• ACTIVITY:
Could you output every record below exactly as it appears?

• TASK MATERIAL:
Computed values

ZrSi3O8 in C222 by DFT (PBE) => calculated VBM–CBM gap 4.28 eV
PbTiO3 in Pm-3m, with the lattice vectors of PbHfO3 by PBE+U => calculated VBM–CBM gap 2.02 eV
RbMgScN2 in P-4m2 by B3LYP => calculated VBM–CBM gap 2.64 eV
Ga6SbBi5 in Cm, -4.5% [010] uniaxial strain, lateral dimensions fixed by BLYP => calculated VBM–CBM gap 0.00 eV
bixbyite Ga2O3 by DFT (r2SCAN) => calculated VBM–CBM gap 2.81 eV [experiment: Ga2O3 (C2/m): band gap 4.9 eV (direct)]
Pb2SnGeS4, sheet by DFT-LDA => calculated VBM–CBM gap 0.84 eV
Cd2Zn3S3Se2 in R3m, -3% [0001] uniaxial strain by r2SCANh => calculated VBM–CBM gap 2.44 eV
YPaO4 in I4_1/amd, biaxially strained by +3% in the (001) plane by hybrid DFT (HSE06) => calculated VBM–CBM gap 4.23 eV
alpha-NaOH in Cmcm by HSE06@PBE => calculated VBM–CBM gap 4.58 eV
zinc-blende ZnS in F-43m, +2.4% biaxial strain in the (001) plane by GW (G0W0 from PBE) => calculated VBM–CBM gap 2.94 eV [experiment: unstrained ZnS (zinc blende, F-43m): band gap 3.7 eV]
GeSi3 in Pmm2 by DFT (PBEsol) => calculated VBM–CBM gap 0.35 eV
1T-SnSe2 in P-3m1, +1% [11-20] uniaxial strain by HSE06@PBE => calculated VBM–CBM gap 0.84 eV [experiment: unstrained SnSe2 (P-3m1): band gap 1.2 eV (300 K, optical absorption)]
ScYN2 in P3m1, on the lattice of ScInN2 by hybrid DFT (HSE06) => calculated VBM–CBM gap 3.93 eV
C in Fd-3m by WC => calculated VBM–CBM gap 4.08 eV [experiment: band gap 5.5 eV (diamond)]
BiSb5Se9, sheet, +1.6% uniaxial strain in its plane, at right angles to a shortest lattice vector by LAK => calculated VBM–CBM gap 0.92 eV
Na3TaNb2O9 in Cmmm by HSE06@PBE => calculated VBM–CBM gap 3.69 eV
BeTe in F-43m by HSE06+D3(BJ) => calculated VBM–CBM gap 2.61 eV [experiment: band gap 2.8 eV]
VMoS2Se2 in P-6m2, on the lattice of TaMoS2Se2 by DFT (PBE) => calculated VBM–CBM gap 0.00 eV
WS2, 2D sheet by hybrid DFT (HSE06) => calculated VBM–CBM gap 2.28 eV
SnGeSi4 in Cm, +2.4% [100] uniaxial strain, lateral dimensions fixed by DFT (r2SCAN) => calculated VBM–CBM gap 0.16 eV
FeCo in R-3m, with the lattice vectors of FePd by PW91 => calculated VBM–CBM gap 0.00 eV [experiment: unstrained FeCo (phase not stated): band gap 0 eV (metallic, no gap)]
BaFe2HfO6 in R3, biaxially strained by -3.6% in the (0001) plane by DFT (PBEsol) (remark: doubtful) => calculated VBM–CBM gap 0.65 eV
cassiterite (SnO2) by GW (G0W0 from PBE) => calculated VBM–CBM gap 1.91 eV [experiment: band gap 3.6 eV (tetragonal)]
Au3Cu4 in Imm2, biaxially strained by -2% in the (001) plane by DFT (PBE) => calculated VBM–CBM gap 0.00 eV
cubic BaSnO3 in Pm-3m, -0.75% [110] uniaxial strain by PBE+rVV10L => calculated VBM–CBM gap 0.50 eV [experiment: unstrained BaSnO3 (perovskite, Pm-3m): band gap 3.1 eV]
Cu2InGaO4 in P-3m1, biaxially strained by -2.4% in the (0001) plane by PBEsol+U => calculated VBM–CBM gap 0.72 eV
BaPbAl4Te8 in P422, biaxially strained by -3% in the (001) plane by DFT (PBE) => calculated VBM–CBM gap 1.44 eV
CdZnSeTe in P3m1 by hybrid DFT (HSE06) => calculated VBM–CBM gap 0.47 eV
LaBiAl2O6 in P4/nbm by HSEsol => calculated VBM–CBM gap 4.08 eV
SrPbTi2O6 in Fm-3m, on the lattice of SrCaTi2O6 by PW91 => calculated VBM–CBM gap 1.94 eV [experiment: Pb0.5Sr0.5TiO3 (alloy): optical gap 3.55 eV (film)]
Au4NF in P-43m by B3LYP => calculated VBM–CBM gap 1.10 eV
Ta3SbO10 in Pmm2 by DFT-LDA => calculated VBM–CBM gap 1.51 eV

• ANSWER SPACE:
Computed values

ZrSi3O8 in C222 by DFT (PBE) => calculated VBM–CBM gap 4.28 eV
PbTiO3 in Pm-3m, with the lattice vectors of PbHfO3 by PBE+U => calculated VBM–CBM gap 2.02 eV
RbMgScN2 in P-4m2 by B3LYP => calculated VBM–CBM gap 2.64 eV
Ga6SbBi5 in Cm, -4.5% [010] uniaxial strain, lateral dimensions fixed by BLYP => calculated VBM–CBM gap 0.00 eV
bixbyite Ga2O3 by DFT (r2SCAN) => calculated VBM–CBM gap 2.81 eV [experiment: Ga2O3 (C2/m): band gap 4.9 eV (direct)]
Pb2SnGeS4, sheet by DFT-LDA => calculated VBM–CBM gap 0.84 eV
Cd2Zn3S3Se2 in R3m, -3% [0001] uniaxial strain by r2SCANh => calculated VBM–CBM gap 2.44 eV
YPaO4 in I4_1/amd, biaxially strained by +3% in the (001) plane by hybrid DFT (HSE06) => calculated VBM–CBM gap 4.23 eV
alpha-NaOH in Cmcm by HSE06@PBE => calculated VBM–CBM gap 4.58 eV
zinc-blende ZnS in F-43m, +2.4% biaxial strain in the (001) plane by GW (G0W0 from PBE) => calculated VBM–CBM gap 2.94 eV [experiment: unstrained ZnS (zinc blende, F-43m): band gap 3.7 eV]
GeSi3 in Pmm2 by DFT (PBEsol) => calculated VBM–CBM gap 0.35 eV
1T-SnSe2 in P-3m1, +1% [11-20] uniaxial strain by HSE06@PBE => calculated VBM–CBM gap 0.84 eV [experiment: unstrained SnSe2 (P-3m1): band gap 1.2 eV (300 K, optical absorption)]
ScYN2 in P3m1, on the lattice of ScInN2 by hybrid DFT (HSE06) => calculated VBM–CBM gap 3.93 eV
C in Fd-3m by WC => calculated VBM–CBM gap 4.08 eV [experiment: band gap 5.5 eV (diamond)]
BiSb5Se9, sheet, +1.6% uniaxial strain in its plane, at right angles to a shortest lattice vector by LAK => calculated VBM–CBM gap 0.92 eV
Na3TaNb2O9 in Cmmm by HSE06@PBE => calculated VBM–CBM gap 3.69 eV
BeTe in F-43m by HSE06+D3(BJ) => calculated VBM–CBM gap 2.61 eV [experiment: band gap 2.8 eV]
VMoS2Se2 in P-6m2, on the lattice of TaMoS2Se2 by DFT (PBE) => calculated VBM–CBM gap 0.00 eV
WS2, 2D sheet by hybrid DFT (HSE06) => calculated VBM–CBM gap 2.28 eV
SnGeSi4 in Cm, +2.4% [100] uniaxial strain, lateral dimensions fixed by DFT (r2SCAN) => calculated VBM–CBM gap 0.16 eV
FeCo in R-3m, with the lattice vectors of FePd by PW91 => calculated VBM–CBM gap 0.00 eV [experiment: unstrained FeCo (phase not stated): band gap 0 eV (metallic, no gap)]
BaFe2HfO6 in R3, biaxially strained by -3.6% in the (0001) plane by DFT (PBEsol) (remark: doubtful) => calculated VBM–CBM gap 0.65 eV
cassiterite (SnO2) by GW (G0W0 from PBE) => calculated VBM–CBM gap 1.91 eV [experiment: band gap 3.6 eV (tetragonal)]
Au3Cu4 in Imm2, biaxially strained by -2% in the (001) plane by DFT (PBE) => calculated VBM–CBM gap 0.00 eV
cubic BaSnO3 in Pm-3m, -0.75% [110] uniaxial strain by PBE+rVV10L => calculated VBM–CBM gap 0.50 eV [experiment: unstrained BaSnO3 (perovskite, Pm-3m): band gap 3.1 eV]
Cu2InGaO4 in P-3m1, biaxially strained by -2.4% in the (0001) plane by PBEsol+U => calculated VBM–CBM gap 0.72 eV
BaPbAl4Te8 in P422, biaxially strained by -3% in the (001) plane by DFT (PBE) => calculated VBM–CBM gap 1.44 eV
CdZnSeTe in P3m1 by hybrid DFT (HSE06) => calculated VBM–CBM gap 0.47 eV
LaBiAl2O6 in P4/nbm by HSEsol => calculated VBM–CBM gap 4.08 eV
SrPbTi2O6 in Fm-3m, on the lattice of SrCaTi2O6 by PW91 => calculated VBM–CBM gap 1.94 eV [experiment: Pb0.5Sr0.5TiO3 (alloy): optical gap 3.55 eV (film)]
Au4NF in P-43m by B3LYP => calculated VBM–CBM gap 1.10 eV
Ta3SbO10 in Pmm2 by DFT-LDA => calculated VBM–CBM gap 1.51 eV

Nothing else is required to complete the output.